## [Instructions to follow]
If a line of the records contains the word "HSEsol", list it.

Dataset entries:
+ + +
Simulation summary

With HISS, we obtain for the monoclinic Ge1 Si5 (001) surface (P2/c) (12.3 Å slab, dangling bonds saturated with H) a theoretical minimum direct energy gap of 2.039 eV.

Calculations on the (100) surface of Cu2InAlTe4 (I-42m) (12.2 Å film) with hybrid DFT (HSE06) yield a theoretical minimum direct energy gap of 1.489 eV.

With GW (G₀W₀@r²SCAN), we obtain for the (001) face of cubic CsBH4 (cesium tetrahydroborate) (F-43m) (d_slab = 3.6 Å) (remark: doubtful) a theoretical minimum direct energy gap of 8.983 eV.

Calculations on the monoclinic ordered Sn0.25Ge0.75 (100) surface (C2) (10.4 Å slab, dangling bonds saturated with H) with DFT (r2SCAN) yield a theoretical minimum direct energy gap of 1.056 eV.

Calculations on the (001) face of lisiguangite (CuPtBiS3) (d_slab = 6.2 Å) with hybrid DFT (HSE06) yield a theoretical minimum direct energy gap of 1.790 eV.

With HSEsol, we obtain for the orthorhombic Ga3 N1 P2 (010) surface (Imm2) (d_slab = 10.9 Å) a theoretical minimum direct energy gap of 1.096 eV.

With DFT (LDA), we obtain for rhombohedral La1 Rb1 S2 (R-3m) a theoretical minimum direct energy gap of 2.672 eV.

With HISS, we obtain for the (010) surface of MgZn3S4 (Cm) (9.6 Å film) a theoretical minimum direct energy gap of 4.376 eV. Experimentally, Zn0.75Mg0.25S (alloy, P63mc) has a band gap of 3.95 eV (film, 300 K, optical transmission).

With HSE12, we obtain for monoclinic Ag1 Br4 Cl1 Pb2 (C2/m) a theoretical minimum direct energy gap of 3.346 eV.

With hybrid DFT (HSE06), we obtain for the (100) surface of Fr2TaOCl5 (I4mm) (14.2 Å film) a theoretical minimum direct energy gap of 4.106 eV.

With HISS, we obtain for the monoclinic O4 Sn1 Zr1 (110) surface (C2/c) (d_slab = 9.2 Å) a theoretical minimum direct energy gap of 5.279 eV.

Calculations on tetragonal As1 O5 Ta1 (P4/n) with TPSS yield a theoretical minimum direct energy gap of 4.253 eV.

DFT results

Zr3Ge2Sn in P3m1
functional: HISS
calculated band gap Eg: 0.00 eV

CdZnGe2Bi4 in I-4, -4.5% isotropic strain within the (001) plane
functional: HSE06
calculated band gap Eg: 0.00 eV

Simulation summary

formula	symmetry	case	theory	result	experiment
LN-type TiZnO3	-	-	RPBE	calculated smallest direct gap 2.993 eV	TiZnO3 (R-3): band gap = 3.1 eV
VNbN2	P-6, No. 174	+3% biaxial strain parallel to (0001)	DFT (PBEsol)	lattice constant a 5.055 Å; lattice constant c 5.444 Å; density 7.106 g/cm³; mean distance to the nearest neighbour 2.141 Å; shortest distance from Nb to its first shell of neighbours 2.183 Å; longest distance from Nb to its first shell of neighbours 2.216 Å	-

{"formula": "Ca2HgBr6", "sg": "C2/m", "xc": "HSE12s+SOC", "me* [m₀]": 0.43}
{"formula": "AgCuB2C8N8", "sg": "F-43m, no. 216", "xc": "GGA-PBEsol", "me* [m₀]": 4.80}
{"formula": "Mg5CdHg2Se8", "sg": "Cm", "xc": "GGA-PBEsol", "me* [m₀]": 0.09}
{"formula": "ZnYPS", "sg": "R-3m, no. 166", "case": "sheet, 1 layer", "xc": "rVV10", "me* [m₀]": 0.11}
{"formula": "MgS2C2O6F6", "sg": "R-3", "case": "sheet, 1 layer", "xc": "HSE06+D3", "me* [m₀]": 0.93}
{"formula": "AlGaAgNaO4", "sg": "I-4, no. 82", "xc": "HSE", "me* [m₀]": 0.37}
{"formula": "SbSeCl", "sg": "P21/m, no. 11", "case": "sheet, 2 layers", "xc": "EV93", "me* [m₀]": 0.30}
{"formula": "GaB4As5", "sg": "Imm2, no. 44", "xc": "WC", "remark": "doubtful", "me* [m₀]": 0.29}
{"formula": "Tl2ReBr6", "sg": "C2/m", "case": "sheet, 2 layers", "xc": "HSEsol", "remark": "not the ground state", "me* [m₀]": 0.77}
{"formula": "AgLaF4", "sg": "P4/mmm, no. 123", "xc": "HISS", "me* [m₀]": 0.59}
{"formula": "TaAgSrS4", "sg": "P21/m, no. 11", "xc": "r2SCAN+D3(BJ)-ATM+SOC", "me* [m₀]": 1.37}
{"formula": "CsNaTlBi", "sg": "R3m", "xc": "GGA-PBEsol", "remark": "doubtful: the gap is so narrow that the bands may be inverted", "me* [m₀]": 0.28}
{"formula": "Au4Rb3Cs", "sg": "R-3m, no. 166", "xc": "optPBE-vdW", "me* [m₀]": 0.28}
{"formula": "Ga4BP5", "sg": "R3m, no. 160", "xc": "rMS-RPBEl", "me* [m₀]": 0.26}
{"formula": "Sn4RbCsBr10", "sg": "I422, no. 97", "xc": "vdW-DF-cx", "remark": "doubtful", "me* [m₀]": 0.42}
{"formula": "CuAgAs2O4", "sg": "P1", "xc": "r²SCAN", "me* [m₀]": 1.20}
{"formula": "Ag2AlBO4", "sg": "I-4", "xc": "GGA-PBEsol", "me* [m₀]": 0.37}
{"formula": "AlLuMgO4", "sg": "R3m, no. 160", "xc": "GGA-PBEsol", "me* [m₀]": 0.37}
{"formula": "Sr3BaO3", "sg": "R3m, no. 160", "xc": "GGA-PBEsol", "me* [m₀]": 0.30}
{"formula": "Ga3In3SeTe5", "sg": "Cm, no. 8", "xc": "HISS", "me* [m₀]": 0.23}
{"formula": "Ga2Sc5N7", "sg": "C2/m, no. 12", "xc": "r²SCAN", "me* [m₀]": 0.41}
{"formula": "Lu2Ba3O6", "sg": "I4/mmm, no. 139", "xc": "WC", "me* [m₀]": 1.09}
{"formula": "Ti4Hf2SiGeO16", "sg": "Immm, no. 71", "xc": "LDA+U", "me* [m₀]": 1.22}
{"formula": "Al4GaIn3Sb3As5", "sg": "Pm, no. 6", "xc": "GGA-PBEsol", "remark": "doubtful: the gap is so narrow that the bands may be inverted", "me* [m₀]": 0.03}
{"formula": "ZnCa5O6", "sg": "C2/m, no. 12", "xc": "LDA", "me* [m₀]": 0.40}
{"formula": "AgBS2", "sg": "P21, no. 4", "xc": "mTASK", "me* [m₀]": 2.15}
{"formula": "VCu3STe3", "sg": "R3m, no. 160", "xc": "r²SCAN", "me* [m₀]": 1.58}
{"formula": "KAuC2", "sg": "P42/mmc", "xc": "GGA-PBEsol", "me* [m₀]": 0.26}
{"formula": "Mg4SeSTe2", "sg": "I-4, no. 82", "xc": "LDA", "me* [m₀]": 0.19}
{"formula": "Zn3Cd3S2Te2Se2", "sg": "Pm, no. 6", "xc": "r²SCAN", "me* [m₀]": 0.12}
{"formula": "GaInSe2", "sg": "Imm2, no. 44", "xc": "r2SCAN+D3(BJ)", "me* [m₀]": 0.13}
{"formula": "BiRh4P3S4", "sg": "R3, no. 146", "xc": "r²SCAN", "remark": "doubtful", "me* [m₀]": 1.64}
+ + +
## [Result for this exercise]
With HSEsol, we obtain for the orthorhombic Ga3 N1 P2 (010) surface (Imm2) (d_slab = 10.9 Å) a theoretical minimum direct energy gap of 1.096 eV.
{"formula": "Tl2ReBr6", "sg": "C2/m", "case": "sheet, 2 layers", "xc": "HSEsol", "remark": "not the ground state", "me* [m₀]": 0.77}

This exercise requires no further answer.